◆ TEXT PROVIDED
....

Re: gfs2 iomap dealock, IOMAP_F

linux-mm.kvack.org archive mirror
 help / color / mirror / Atom feed

* Re: gfs2 iomap dealock, IOMAP_F_UNBALANCED
       [not found]   ` <CAHc6FU49oBdo8mAq7hb1greR+B1C_Fpy5JU7RBHfRYACt1S4wA@mail.gmail.com>
@ 2019-04-07  7:32     ` Christoph Hellwig
  2019-04-08  8:53       ` Andreas Gruenbacher
  0 siblings, 1 reply; 5+ messages in thread
From: Christoph Hellwig @ 2019-04-07  7:32 UTC (permalink / raw)
  To: Andreas Gruenbacher
  Cc: Christoph Hellwig, cluster-devel, Dave Chinner, Ross Lagerwall,
	Mark Syms, Edwin Török, linux-fsdevel, Jan Kara,
	linux-mm

[adding Jan and linux-mm]

On Fri, Mar 29, 2019 at 11:13:00PM +0100, Andreas Gruenbacher wrote:
> > But what is the requirement to do this in writeback context?  Can't
> > we move it out into another context instead?
> 
> Indeed, this isn't for data integrity in this case but because the
> dirty limit is exceeded. What other context would you suggest to move
> this to?
> 
> (The iomap flag I've proposed would save us from getting into this
> situation in the first place.)

Your patch does two things:

 - it only calls balance_dirty_pages_ratelimited once per write
   operation instead of once per page.  In the past btrfs did
   hacks like that, but IIRC they caused VM balancing issues.
   That is why everyone now calls balance_dirty_pages_ratelimited
   one per page.  If calling it at a coarse granularity would
   be fine we should do it everywhere instead of just in gfs2
   in journaled mode
 - it artifically reduces the size of writes to a low value,
   which I suspect is going to break real life application

So I really think we need to fix this properly.  And if that means
that you can't make use of the iomap batching for gfs2 in journaled
mode that is still a better option.  But I really think you need
to look into the scope of your flush_log and figure out a good way
to reduce that as solve the root cause.


^ permalink raw reply	[flat|nested] 5+ messages in thread

* Re: gfs2 iomap dealock, IOMAP_F_UNBALANCED
  2019-04-07  7:32     ` gfs2 iomap dealock, IOMAP_F_UNBALANCED Christoph Hellwig
@ 2019-04-08  8:53       ` Andreas Gruenbacher
  2019-04-08 13:44         ` Jan Kara
  0 siblings, 1 reply; 5+ messages in thread
From: Andreas Gruenbacher @ 2019-04-08  8:53 UTC (permalink / raw)
  To: Christoph Hellwig
  Cc: cluster-devel, Dave Chinner, Ross Lagerwall, Mark Syms,
	Edwin Török, linux-fsdevel, Jan Kara, linux-mm

On Sun, 7 Apr 2019 at 09:32, Christoph Hellwig <hch@lst.de> wrote:
>
> [adding Jan and linux-mm]
>
> On Fri, Mar 29, 2019 at 11:13:00PM +0100, Andreas Gruenbacher wrote:
> > > But what is the requirement to do this in writeback context?  Can't
> > > we move it out into another context instead?
> >
> > Indeed, this isn't for data integrity in this case but because the
> > dirty limit is exceeded. What other context would you suggest to move
> > this to?
> >
> > (The iomap flag I've proposed would save us from getting into this
> > situation in the first place.)
>
> Your patch does two things:
>
>  - it only calls balance_dirty_pages_ratelimited once per write
>    operation instead of once per page.  In the past btrfs did
>    hacks like that, but IIRC they caused VM balancing issues.

....

◆ ABOUT THIS TASK
In the gfs2 iomap thread, how often does the proposed patch call balance_dirty_pages_ratelimited?

◆ ENTRIES SHOWN
....

First-principles data

At the DFT-PBEsol level, a neutral Ni monovacancy (V_Ni) (4-fold site) in TiCoNi₂Si₂ (P2₁/m) (24-atom cell, from the pure elements) shows a formation energy of 1.80 eV.
At the r2SCAN+rVV10 level, a sheet of NiTa₂F₁₂ (P1̄) (1 layer) shows a formation energy of -3.24 eV per atom.
According to DFT (LDA), Mg₅LaAg₄ (101) (P4/mmm) (9.7 Å film) has a density of states within about 0.2 eV of the Fermi level of 0.519 states/eV per atom.
According to DFT (LDA), Sc₂Ni₂Zn (010) (Immm) (10.2 Å film) has a work function of 4.16 eV.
DFT results

DFT (PBE) run on Sr2Cu3O4Br2 in I4/mmm finished: maximum atomic magnetic moment μ_max = 0.51 μ_B, net magnetization = 0.00 T, magnitude of the spin polarisation of the Fermi-level density of states = 0.0 %, energetic preference for ferromagnetism over the lowest-lying alternative ordering = -10 meV per magnetic atom
HSE06 hybrid DFT run on rutile PdF2 in P42/mnm finished: volume = 14.2 Å³ per atom; vs measured: volume = 13.64 Å³/atom (diffraction)
r2SCAN+D4 run on Bi2O2Se in P-3 finished: heat of formation = -1.05 eV atom⁻¹; vs measured: Bi2O2Se (I4/mmm): formation enthalpy = -438 kJ/mol, or -0.907 eV per atom (give or take 0.035, at 298 K, from decomposition pressures)
r2SCAN+rVV10 run on Mn9Se8Br2 in P2 finished: maximum atomic magnetic moment μ_max = 4.24 μ_B, net magnetization = 0.00 T, energetic preference for ferromagnetism over the lowest-lying alternative ordering = -134 meV per magnetic atom
r2SCAN linear response run on chalcopyrite AgFeSe2, transition: Néel finished: θ_CW (linear response) = -1138 K, width of the magnon spectrum calculated by linear response = 143 meV, magnon velocity v_m calculated by the linear-response method = 60.3 km/s
DFT (PBE) run on Gd2CdS4 in Fd-3m finished: total magnetic moment per atom = 0.00 Bohr magnetons per atom
HSE06 hybrid DFT run on Tl3Co4F13 in I4/mmm finished: calculated energy gap = 2.09 eV
r2SCAN meta-GGA run on Y2Cu2BeSi3 in Amm2 finished: G = 85 GPa, E = 203 GPa
r2SCAN meta-GGA run on Hf4Sb2H in I4mm finished: volume = 18.9 Å³ per atom
r2SCAN+rVV10 run on Na2CaBi2O5 in P1 finished: mass per unit volume = 6.64 g/cm^3, E_hull (compound itself excluded from the hull) = 30 meV per atom, crystal binding energy relative to isolated atoms = 4.23 eV atom⁻¹
r2SCAN+D4 run on (SCl2)(POCl3) in P-1 finished: heat of formation = -0.86 eV atom⁻¹
HSE06 hybrid DFT run on CsNaSe in P4/nmm finished: heat of formation = -1.21 eV atom⁻¹
DFT (PBE) run on CrMnGeC in P63mc finished: total magnetic moment per atom = 0.26 Bohr magnetons per atom
r2SCAN meta-GGA run on Eu2ScSbO6 in C2/m finished: total magnetic moment per atom = 1.40 Bohr magnetons per atom
r2SCAN+rVV10 run on CsIrF4 in P4/mbm finished: total magnetic moment per atom = 0.00 Bohr magnetons per atom
r2SCAN+U run on CoF4 in Fdd2 finished: E_hull (compound itself excluded from the hull) = 57 meV per atom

Within PBE, the point defect N_O (1-fold site) in tetragonal perovskite lead(II) titanate (+0.5% equibiaxial strain parallel to (001), N doping level 8.33%) (remark: doubtful) is found to have a total spin magnetic moment of the cell of 0.167 Bohr magnetons and a highest spin moment of any atom of 0.068 Bohr magnetons. Within revTPSS, Hf3WO8 (P1) (remark: doubtful: it includes the strain energy of another functional's geometry) is found to have an enthalpy of formation of -2.98 eV atom⁻¹. Ta2MoSi6 (C222) was studied in PET-MAD-S 1.6 (machine-learned potential), where its Voigt–Reuss–Hill shear modulus equals 144.6 GPa, its modulus of elasticity (Hill average) equals 342.1 GPa, its Poisson's ratio from the Hill-averaged bulk and shear moduli equals 0.183, its isotropic aggregate VP equals 6.688 km s⁻¹, its transverse elastic wave velocity in the polycrystal equals 4.167 km s⁻¹ and its θD^el equals 568.9 K. Within PBE, the (10-10) surface plane of Mg3Li2Au (#164) (12.0 Å thick film) is found to have a DOS within ~0.2 eV of EF of 0.420 states/eV per atom. The (11-20) surface plane of InGaS3 (#161) (9.5 Å thick film) was studied in PBEsol, where its average distance from each atom to its closest neighbor equals 2.341 Å, its height difference between the highest and lowest nuclei in the film equals 9.421 Å and its minimum distance between any two atoms equals 2.238 Å. Within PBEsol, V substituting for Ti (site 1 of 2) in HfTi3O8 (P2/m) (1 in 6) is found to have an a of 4.629 Å, a cell parameter along the b axis of 3.023 Å, a lattice parameter c of 9.255 Å, a doped-site bond distance d_avg, averaged over the 6 nearest neighbours of 1.944 Å and a change in average atomic volume of -0.424 %. Cu2Al3 (P-3m1) was studied in optB88-vdW, where its DOS within ~0.4 eV of EF equals 0.280 states/eV per atom. The (101) surface plane of Zr2Ga (#140) (10.5 Å thick film) was studied in r2SCAN (remark: doubtful: it includes the strain energy of another functional's geometry), where its surface formation energy equals 1.81 J/m^2. Within PBE+D3(BJ), the neutral point defect Va_Bi in Li5Bi (#155) (24-atom supercell) is found to have a DOS within ~0.4 eV of EF of 0.409 states/eV per atom. The (11-20) surface of wurtzite GaAs (P63mc) (10.1 Å film) was studied in RPBE, where its calculated direct gap Eg,dir equals 1.178 eV. Experimentally, bulk GaAs (zincblende, F-43m) has a band gap of 1.4 eV. Within LDA, the (100) surface of TiBrCl (P4/nmm) (11.0 Å film) is found to have an electron affinity (EA) of 3.99 eV. YGaO3 (#167) was studied in SevenNet-l3i5 (machine-learned potential), where its largest normal-mode wavenumber at the simulation cell's Brillouin-zone center equals 679.6 cm-1.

We ran DFT-r2SCAN on a (100)-oriented orthorhombic Ti5Sn surface (Cmmm) (6.0 Å thin film) and found that its surface energy is 1.82 J m⁻².
We ran r²SCAN+SOC on trigonal ScPd2AgGa2 (P-3m1) and found that its DOS near EF (about ±0.4 eV) is 0.424 states/eV per atom.
When the (001) surface of AuAg (Pmma) (15.0 Å film) is calculated with DFT (LDA) (remark: doubtful), the DOS near EF (about ±0.2 eV) is 0.291 states/eV per atom.
When a neutral Cd vacancy (site 3 of 4) in MgCd4S3Se2 (P1) (30-atom cell) is calculated with DFT-PBEsol (remark: doubtful: the moment doesn't fit the electron count, so bands are partly filled on this k-mesh), the total spin magnetic moment of the cell is 0.916 μB and the maximum local spin moment is 0.223 μB.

Calculated properties

With DD-RSH-CAM, we obtain for P_Zr in monoclinic zirconia a nearest-neighbour distance d_NN of P (neighbour: O), charge +1 of 1.51 angstrom, a P dopant offset from the lattice site at q = +1 of 0.70 angstrom, a nearest-neighbour distance d_NN of P (neighbour: O), charge -1 of 1.62 angstrom and a P dopant offset from the lattice site at q = -1 of 0.64 angstrom.

With HSE06 hybrid DFT, we obtain for the B_Ge-V_Si complex in zincblende Si0.5Ge0.5 in F-43m, #216 (an ordered alloy, charge -1, spin 1, about C3v symmetry, nucleus: Si with 4 Ge at 2.40 to 2.42 Å, 2.42 Å from the atom with the most spin, mean of 6 alike) (remark: the ground state is unsure) a ∫(ρ↑ − ρ↓) dV over the atom's Voronoi cell of 0.060 electrons, an integrated s spin density inside the atomic PAW sphere of 0.004 electrons, a net p-electron spin within the atom's projector augmented-wave sphere of 0.017 electrons and a d-projected spin magnetization within the atom's PAW sphere of 0.003 electrons.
First-principles data

We ran PBE on Ti$_{2}$MoFe in P2/m (+2% uniaxial strain along [001], other dimensions held) and found that its near-Fermi-level density of states (DOS, window half-width ≈ 0.2 eV) is 1.153 states/eV per atom, its avg. Fermi velocity v$_{F}$ is 3.053 10⁵ m/s, its DOS spin polarization near E$_{F}$ is -1.78 %, its largest local magnetic moment (spin contribution) is 1.143 μ_B, its E$_{strained}$ − E$_{unstrained}$ is 3.545 meV/atom and its axial stress under uniaxial loading (tensile positive) is 3.874 GPa. When an atomically thin sheet of TiPbSe$_{2}$Te$_{2}$ is calculated with MS2, the near-Fermi-level density of states (DOS, window half-width ≈ 0.2 eV) is 0.495 states/eV per atom.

....

◆ RESULT BELOW
Once per write operation instead of once per page.